As used herein, the terms “economizer” or “economizing heat exchanger” refer to a configuration utilizing a plurality of heat exchangers employing indirect heat exchange means to efficiently transfer heat between process streams.
As used herein, the terms “having,” “has,” and “have” have the same open-ended meaning as “comprising,” “comprises,” and “comprise,” provided above.
As used herein, the term “heavies enriching stream” refers to any stream operable to enrich (i.e., increase the heavies content of) the stream with which it is combined.
As used herein, the terms “heavy hydrocarbon” and “heavies” refer to any component that is less volatile (i.e., has a higher boiling point) than methane.
As used herein, the terms “including,” “includes,” and “include” have the same open-ended meaning as “comprising,” “comprises,” and “comprise,” provided above.
As used herein, the term “lean natural gas” refers to natural gas comprising less than about 1 mole percent C3+ material.
As used herein, the term “mid-range standard boiling point” refers to the temperature at which half of the weight of a mixture of physical components has been vaporized (i.e., boiled off) at standard pressure.
As used herein, the term “mixed refrigerant” refers to a refrigerant containing a plurality of different components, where no single component makes up more than 75 mole percent of the refrigerant.
As used herein, the term “natural gas” means a stream containing at least 75 mole percent methane, with the balance being ethane, higher hydrocarbons, nitrogen, carbon dioxide, and/or a minor amount of other contaminants such as mercury, hydrogen sulfide, and mercaptan.
As used herein, the terms “natural gas liquids” or “NGL” refer to mixtures of hydrocarbons whose components are, for example, typically heavier than ethane. Some examples of hydrocarbon components of NGL streams include propane, butane, and pentane isomers, benzene, toluene, and other aromatic compounds.
As used herein, the term “open-loop refrigeration cycle” refers to a refrigeration cycle wherein at least a portion of the refrigerant employed during normal operation originates from the fluid being cooled by the refrigeration cycle.
As used herein, the terms “predominantly,” “primarily,” “principally,” and “in major portion,” when used to describe the presence of a particular component of a fluid stream, means that the fluid stream comprises at least 50 mole percent of the stated component.

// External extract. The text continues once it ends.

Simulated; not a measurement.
{"formula": "Y8RhGa2", "space_group": "C2/m", "property": "optical response and colour of a metal", "method": {"name": "r²SCAN", "program": "dft", "known_error": "In our tests on 21 metals, its reflectance near 633 nm missed the measured one by 4 percentage points in the median, but by 19 to 28 in copper, TiN and AuAl₂, and in an earlier test by 38 in VN."}, "notes": ["The spectrum is that of independent particles, without local fields or spin–orbit coupling. The free electrons' damping isn't calculated, but taken as 0.1 eV. The transitions between bands are smeared by 0.1 eV, and their lifetimes, which would smooth peaks and dips, are left out.", "A reflectance is a flat surface's at normal incidence, and the colour is that of its mirror reflection in daylight. They and ε are means over polarisations. The film is free-standing and has that mean ε, and the sunlight is AM1.5G. The sphere is far smaller than the wavelength, and a value for a range is a mean over photon energy. The dip is the lowest clear local minimum from 390 to 750 nm, and its place is only rough.", "The lowest plasmon is taken as the first energy at which ε₁ rises through zero with an ε₂ under 2, or under 5 if that zero is sharp. The strongest peak of energy loss can lie far higher. Over 8 eV ε₁ often grazes zero, so the plasmon can be many eV wide, and another zero could have counted. Its energy hasn't been tested against measurement."], "values": {"unscreened_plasma_energy_of_free_electrons_eV": 1.79, "least_unscreened_plasma_energy_over_polarisations_eV": 1.65, "polarisation_of_plasmon_and_onset": "in the direction in which the crystal conducts best", "lowest_plasmon_eV": 12.51, "interband_onset_eV": null, "reflectance_percent": {"450 nm": 46, "550 nm": 52, "633 nm": 54, "650 nm": 55}, "permittivity_at_633_nm": {"ε1": -1.6, "ε2": 18}, "dip_in_reflectance": {"wavelength_nm": 410, "reflectance_percent": 45}, "interband_ε2": {"0.5 eV": 56, "0.75 eV": 44, "1 eV": 37, "1.25 eV": 27, "1.5 eV": 24, "2 eV": 18, "3 eV": 11, "5 eV": 5.5}, "plasmonic_quality_−ε1/ε2_at_633_nm": 0.09, "colour_CIELAB": {"L*": 77, "a*": 0, "b*": 6, "C*": 6}, "sunlight_absorbed_by_an_opaque_piece_percent": 45, "daylight_through_a_10_nm_film_percent": 29, "width_of_hyperbolic_range_eV": 0.0, "absorption_of_a_small_sphere_in_water_um2_per_um3": {"400 to 700 nm": 19, "700 to 1350 nm": 5.4}, "mean_interband_ε2_from_800_to_2500_nm": 36}, "structure": {"cell": {"a": 18.713, "b": 4.91, "c": 6.613, "beta": 103.51}, "sites": [["Y", "4i", 0.0887, 0, 0.4546], ["Y", "4i", 0.1538, 0, 0.9864], ["Y", "4i", 0.2883, 0, 0.6709], ["Y", "4i", 0.4739, 0, 0.2115], ["Rh", "2a", 0, 0, 0], ["Ga", "4i", 0.3157, 0, 0.2456]], "relaxed_in": "r²SCAN", "starting_structure": "a calculated one from the Alexandria database"}, "ground_state": {"method": "r²SCAN", "program": "dft", "energy_above_hull_meV_per_atom": 80, "magnetic_order": "none"}, "notes_on_the_results": {"notes": ["The free electrons' plasma energy is 1.79 eV (1.9 at 49° from a, 1.8 at 36° from c and 1.6 along b). The plasmon is given for light polarised in the direction in which the crystal conducts best. That polarisation's ε₁ first rises through zero at 0.29 eV, but with an ε₂ of 82 that is too damped to count as a plasmon. The lowest zero that is sharp, or has little loss, is the plasmon at 12.51 eV.", "For light polarised in the direction in which the crystal conducts best, the ε₂ of the transitions between bands is already over 1 at 0.3 eV, the lowest energy that is looked at, so no onset is given. A clear window, in which it stays under 1 just above the plasmon, is looked for only where the plasmon lies under 5 eV.", "At 633 nm, by axis, ε is −4.9 + 19i at 21° from c, −1.1 + 16i at 35° from a and 1.3 + 21i along b. Depending on the polarisation, the reflectance runs from 51 to 58%, a contrast of 6 points by the unrounded values.", "The absorption of a small sphere of it in water has no strong, clear peak between 0.5 and 5 eV, but rises to 90 μm² per μm³ by 5 eV. The sphere's plasmon needs ε₁ near −3.5 and a small ε₂.", "From 0.78 eV to 2.03 eV, ε₁ is negative for one polarisation and positive for another, and that is the widest of several such stretches. But to count as hyperbolic it has to be larger in size than ε₂ in both, and no such range is 0.05 eV wide. Within that stretch it comes nearest at 0.98 eV, where ε is −7.8 + 39i nearly perpendicular to the bc plane and 7.2 + 37i along b."]}, "run_times": {"this_property": ["r²SCAN single point with independent-particle optics (11 atoms, 240 k-points, 120-point k-mesh for the optics, 192 bands, k·p interpolation between the k-points): 50 s on 16 vCPUs (AMD EPYC)."]}}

For example, a “predominantly” methane stream, a “primarily” methane stream, a stream “principally” comprised of methane, or a stream comprised “in major portion” of methane each denote a stream comprising at least 50 mole percent methane.
As used herein, the term “pure component refrigerant” means a refrigerant that is not a mixed refrigerant.
As used herein, the term “rich natural gas” refers to natural gas having greater than about 1.1 mole percent C3+ material.
As used herein, the terms “upstream” and “downstream” refer to the relative positions of various components of a natural gas liquefaction facility along the main flow path of natural gas through the facility.
The preferred forms of the invention described above are to be used as illustration only, and should not be used in a limiting sense to interpret the scope of the present invention. Modifications to the exemplary embodiments, set forth above, could be readily made by those skilled in the art without departing from the spirit of the present invention.
The inventors hereby state their intent to rely on the Doctrine of Equivalents to determine and assess the reasonably fair scope of the present invention as pertains to any apparatus not materially departing from but outside the literal scope of the invention as set forth in the following claims.